You are irritated and sad at the end of Dulha Mil Gaya. Irritated, because Mudassar Aziz's film is the kind of film that doesn't only bore you to tears (literally, believe me), but also manages to make you angry at its sheer and unashamed regressiveness. And sad, because you realize that this monstrosity is the best that Bollywood can offer an actress like Sushmita Sen today.
How you miss Sushmita setting the screen on fire like she did in Main Hoon Na and Samay. After the horribly half-baked role in last year's Do Knot Disturb - a giant turkey - she returns in a film that makes you wish she hadn't returned at all.
Dulha Mil Gaya revolves a lot around her character, Shimmer (gasp)- a dim-witted, snobbish and la-di-da model- and Sushmita, in possibly one of the worst performances of her career is still one of the small mercies the film has to offer, along with Shah Rukh Khan (in an extended guest appearance), who helps lighten our misery a little in this torture fest.
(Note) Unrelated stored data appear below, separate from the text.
F 2.884 19.542 11.181
F 5.522 40.182 11.181
Bi 1.134 17.711 11.26
Bi 1.668 38.351 11.26
Bi 4.036 7.283 11.412
Bi 4.37 27.923 11.412
O 5.295 9.095 11.542
O 3.11 29.735 11.542
F 0.969 3.345 11.616
F 1.832 23.985 11.616
F 4.634 13.855 17.083
F 3.771 34.496 17.083
O 0.309 8.105 17.156
O 2.493 28.745 17.156
Bi 1.568 9.917 17.286
Bi 1.234 30.557 17.286
Bi 3.935 20.13 17.438
Bi 4.47 40.77 17.438
F 0.082 18.299 17.518
F 2.72 38.939 17.518
O 2.985 8.209 17.611
O 2.905 18.122 17.558
O 5.42 28.849 17.611
O 5.501 38.762 17.558
F 4.74 1.777 17.687
F 3.666 22.417 17.687
Bi 1.256 6.344 17.814
Bi 1.546 26.984 17.814
Bi 4.354 16.432 17.87
Bi 4.052 37.072 17.87
F 3.176 4.047 18.568
F 1.719 13.113 18.581
F 0.953 15.665 18.641
F 5.23 24.688 18.568
F 1.083 33.753 18.581
F 1.849 36.305 18.641
F 0.356 3.95 18.832
F 2.446 24.59 18.832
F 4.829 6.259 18.922
F 3.577 26.899 18.922
Bi 1.379 1.668 18.962
Bi 1.423 22.308 18.962
Bi 4.116 12.08 19.064
Bi 4.289 32.72 19.064
O 5.471 10.227 19.166
O 5.496 20.439 19.204
O 2.934 30.868 19.166
O 2.91 41.079 19.204
O 2.778 20.408 19.302
O 0.023 41.048 19.302
O 2.691 10.347 19.422
O 0.111 30.987 19.422
Bi 3.915 8.503 19.573
Bi 4.49 29.143 19.573
F 3.555 14.751 19.697
F 4.85 35.391 19.697
Bi 1.249 18.525 19.792
Bi 1.553 39.165 19.792
F 4.743 17.745 19.867
F 3.663 38.385 19.867
F 1.752 7.702 19.961
F 1.05 28.342 19.961
Bi 4.361 3.817 20.325
Bi 4.045 24.457 20.325
Bi 1.522 14.341 20.392
Bi 1.279 34.981 20.392
O 2.964 2.185 20.546
O 5.442 22.825 20.546
O 5.571 2.089 20.621
O 2.834 22.729 20.621
O 0.093 12.493 20.662
O 2.709 33.133 20.662
Bi 4.147 0.364 20.881
Bi 4.259 21.005 20.881
Bi 0.972 10.624 20.995
F 2.786 12.573 21.04
Bi 1.83 31.264 20.995
F 0.015 33.213 21.04
F 1.692 16.719 21.069
F 1.11 37.359 21.069
F 0.978 19.667 21.566
F 1.824 40.307 21.566
F 4.626 9.707 21.652
F 3.779 30.347 21.652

Dulha Mil Gaya, quite simply- is a film where it is difficult to single out any redeeming quality. To start with, the plot (to call it one is dignifying it) about a playboy (Fardeen Khan) who has to marry a girl (comatose newcomer Ishita Sharma) in order to retain his father's property, and his friend Shimmer (God, I just can't get over the name) a daft diva with a wardrobe and of course- a heart- of gold who... (Ah, forget it) is as archaic and derivative as it gets, and the writing, bereft of a single moment of real emotion of humour is appallingly bad.
The film is a marathon of bad acting, with Fardeen Khan coming out trumps- I am still recovering from one of his dreadful monologues in the film- and Howard Rosemeyer, playing Shimmer's typically OTT, caricatured gay sidekick- coming a close second. The music is terrible, and the look of the film is shoddy to the core- coastal backgrounds are badly chroma-keyed behind the set of a yacht- and all the years that the film took to be complete clearly show, with the actors' body mass oscillating between scenes. Talk about being tacky.
To cut a long story short, Dulha Mil Gaya is the kind of film that Sushmita's character Shimmer would have committed suicide watching. I myself came pretty close, and now that I have survived the ordeal to deliver you this warning- will someone pass me the smelling salts, puhleeez?